The movie moves with grace between moments of hauntingly dark realizations, to soaring epiphanies of happiness and then back again. Much of the film may be discussion about the zombie-like nature of human existence, but there is a certain empowering quality to it all. My Dinner With Andre is not just about a conversation; it is about living; it is about life; it is about reality; it is about love; but most of all it is about the fact that we can all be happy with what we have right now, even with the infinite, scary knowledge that we receive over time. We meet a man who personnifies 'normalcy' with every gesture (Wallace), and yet there's a man who has done everything in his power to resist stasis (Andre). I left the movie with a changed perspective on each man, which I'm sure is what happened between them, too. More than a few times, I felt on the verge of tears watching this, and I felt it more than ever when Erik Satie's "Gymnopedie for Piano" began at the film's conclusion. One of the most transcendent works of music was chosen for one of the most transcendently great films I've ever seen. How cool.
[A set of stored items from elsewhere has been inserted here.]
CoAgCu2 (R3m)

CoAgCu2 was modelled from NiAgCu2 (R3m; itself made from Cu by substitution) by replacing Ni by Co.

Method
The geometry is from PBEsol (VASP, 500 eV cutoff) under symmetry constraints. Values from the machine-learned potential SevenNet-l3i5 follow a separate relaxation.

Computing times, on virtual CPUs of a shared server
Method | k-points | One run
PBEsol (VASP) | 16×16×16 | 3.5 min on 4 CPUs
SevenNet-l3i5 | n/a | under 1 s on 1 CPU
One run is the wall time to compute the 4-atom cell from scratch, at fixed geometry with those k-points, plus any analysis of its bands, orbitals and charges, which differs between methods.

The plasma energy is the unscreened one, from the bands' slopes on the Fermi surface, which was sampled on a fine grid of its own, and not on the k-mesh. It is not the plasmon's energy, which is shifted by transitions between bands. Among metals that have been measured, Drude fits to optical data mostly come within 10% of such values for simple and noble metals. They are up to about 40% lower for transition metals and their compounds, and lower still for strongly correlated ones. The mean over directions is a root mean square. Bulk CoAgCu2 was computed with parallel spins. At its relaxed geometry under PBEsol, one antiparallel start ends about 135 meV per magnetic atom higher, and no other order was tried.

Structure
The crystal is trigonal (R3m). Its primitive cell in extended XYZ format, in Å:
4
Lattice="1.3093 2.2678 0 -1.3093 2.2678 0 0 -1.5119 8.4901" pbc="T T T"
Co 0 1.512 4.383
Cu 0 3.024 8.358
Cu 0 0 6.357
Ag 0 3.024 2.127

Properties
Property | Method and value
Formation energy (eV/atom) | PBEsol gives 0.228, SevenNet-l3i5 gives 0.211
Spin moment per atom (μB) | PBEsol gives 0.41
Volume per atom (Å³) | PBEsol gives 12.61, SevenNet-l3i5 gives 13.35
Drude plasma energy (mean over directions), in eV | PBEsol gives 6.62

It has no band gap in PBEsol, and the states at the Fermi level are mainly Co d.

Stability
At 0 K, SevenNet-l3i5 finds it unstable, with imaginary vibration in a supercell of 64 atoms (down to 78i cm⁻¹). In PBEsol it is unstable against its elements.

I'm sorry. I'm just rambling at 2:15am, but I just thought it was impossible to not attempt to put into words what could be one of the single most important experiences I've ever had with a movie. I've seen a handful of movies that have drastically changed my thinking about a certain theme or notion. My Dinner With Andre might have just changed my life."
DVD Quality is Still Awful
Thomas Almy | Tualatin, OR USA | 05/24/2001
(1 out of 5 stars)

"This DVD title went out of print and then reappeared Feb 2001, so I thought it might have been improved because of complaints. Not so! The quality is awful, and it is not divided into chapters nor is there any indication of time so you can't search or bookmark the CD. The VHS version is superior in every respect. It's a shame that such a great film is ruined by lousy DVD design."
Thought provoking film that will expand your thinking
Thomas Almy | 06/11/2003
(5 out of 5 stars)

"First saw this movie when it came out. Went to see it with a group of friends. After the movie we went to an all night coffee shop and talked about the film and how it related to our lives until the sun came up. This film made me laugh, contemplate life then cry at the end when Andre talks about how one day his son was just a little boy and before he knew it, he saw his grown adult son standing before him and he wonders, where did that young child go? Where did that time go?This film is not for everyone. Have watched this film with people who wondered when the two characters were going to finish dinner, and when would the action pick up? Other people were left in the dark because they had never read "The Little Prince" and had no idea what Andre was talking about when he referred to the book. However, if you are someone who questions life and looks to find meaning or purpose in your life, you will be pleasantly surprised. At the end of the movie, I always need to talk with friends and loved ones about the issues that are always raised watching this film. For me, this is a film I have watched yearly (usually more) because it allows me to concentrate on what really is and is not important in life. This movie always puts life and all the "things" that happen in my life back, into perspective.Although Andre's adventures seem rather abstract at times, he eventually brings the conversation to a point where Wallace Shaw can understand what he is saying because he starts using examples and situations in every day life. He explains that you don't have to go to Tibet to meditate or be buried alived for the night in Poland to truly experience life and what it is all about. This is, by far, my favorite film and will always be my favorite film. Watching this movie is a gift I give to myself."